Prayer plants prefer a humid environment and frequently develop brown tips on the leaves when the air is too dry. Now that it is winter and your furnace is running, the problem of dry air is even worse. There are a number of ways to increase the humidity around plants. The easiest is to simply move them into a naturally humid room such as a bathroom or laundry area. As long as those rooms can provide bright indirect light, your prayer plant should thrive there.


Other Options

If that is not an option, you can place the pot on a tray of pebbles that you keep filled with water to increase humidity. The trick is to keep the level of water low enough so the pot is not sitting in the water or else the plant could succumb to root rot.

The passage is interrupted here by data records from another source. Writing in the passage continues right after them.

functional: DFT (r2SCAN)
remark: not checked against measurements; a learned potential made the glass; usually not the lowest form at this charge; without the cell's charged background, about 0.2 eV higher per unit of positive charge; with the core hole its sign may differ
In 1s XPS binding energy shift (initial-state approximation) referenced to the mean of all In sites in the defect-free film: 0.21 eV
In 1s BE shift (initial state only, same atom, defective minus pristine): -0.19 eV

amorphous indium gallium zinc oxide with an atomic ratio of In:Ga:Zn = 1:1:4, In atom (bonded to 4 O; to 5 O without the defect; 2.41 Å from the defect) at an O vacancy (charge 0; the missing O was bonded to 1 In, 1 Ga and 2 Zn; nearest metals Ga at 1.6 Å, Zn at 1.7 Å, In at 2.4 Å, Zn at 2.6 Å and Zn at 3.3 Å)
functional: DFT (r2SCAN)
remark: not checked against measurements; a learned potential made the glass; with the core hole its sign may differ
In 1s XPS binding energy shift (initial-state approximation) referenced to the mean of all In sites in the defect-free film: 0.07 eV
In 1s BE shift (initial state only, same atom, defective minus pristine): 0.31 eV

a-InGaO (In:Ga = 3:1), In atom (bonded to 5 O; 2.81 Å from the defect) at interstitial H (charge +1; as a hydroxyl; nearest metals In at 2.5 Å, In at 2.6 Å, In at 2.8 Å, In at 2.9 Å and In at 2.9 Å)
functional: DFT (r2SCAN)
remark: not checked against measurements; a learned potential made the glass; without the cell's charged background, about 0.2 eV higher per unit of positive charge; with the core hole its sign may differ
In 1s XPS binding energy shift (initial-state approximation) referenced to the mean of all In sites in the defect-free film: 0.09 eV
Simulation summary

- rock-salt ZrN, ε_[111] = +3%, uniaxial: AM05 volume 11.9 Å³ per atom [experiment: unstrained ZrN (Fm-3m): volume = 11.99 Å³/atom (diffraction)]
- gamma-CsPbI3 [Pnma], +1% biaxial strain in the (001) plane: HSE06 hybrid DFT volume 48.0 Å³ per atom [experiment: unstrained CsPbI3 (Pnma): volume = 44.39 Å³/atom (293 K, diffraction)]
- SnLa3C [I4mm, #107]: r2SCAN meta-GGA (remark: doubtful: it relaxed to a cell whose proportions differ from the given one's by over 8%) energy of formation -0.45 eV per atom
- Al3Ni2Pt2Co4Si [Fmm2, #42]: PBEsol+SOC density of states within about 0.4 eV of the Fermi level 1.103 states/eV per atom, largest spin moment on one atom 0.470 μB, largest orbital moment on one atom, in size 0.037 μB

If you have other plants, group them together with the prayer plant. As plants lose moisture through their leaves (transpiration), it creates an area of higher humidity around the grouping. As a last resort, mist the leaves every other day. If you keep the leaves too wet, they will develop spots.

Flouride Sensitivity

Prayer plants can be sensitive to the fluoride added to municipal water systems to reduce tooth decay. It is good practice to allow tap water to sit in an open container overnight before using it on houseplants. This allows chlorine and fluoride from the treatment process to evaporate. Other common houseplants that are sensitive to fluoride include spider plants (Chlorophytum spp.) and peace lilies (Spathiphyllum spp.).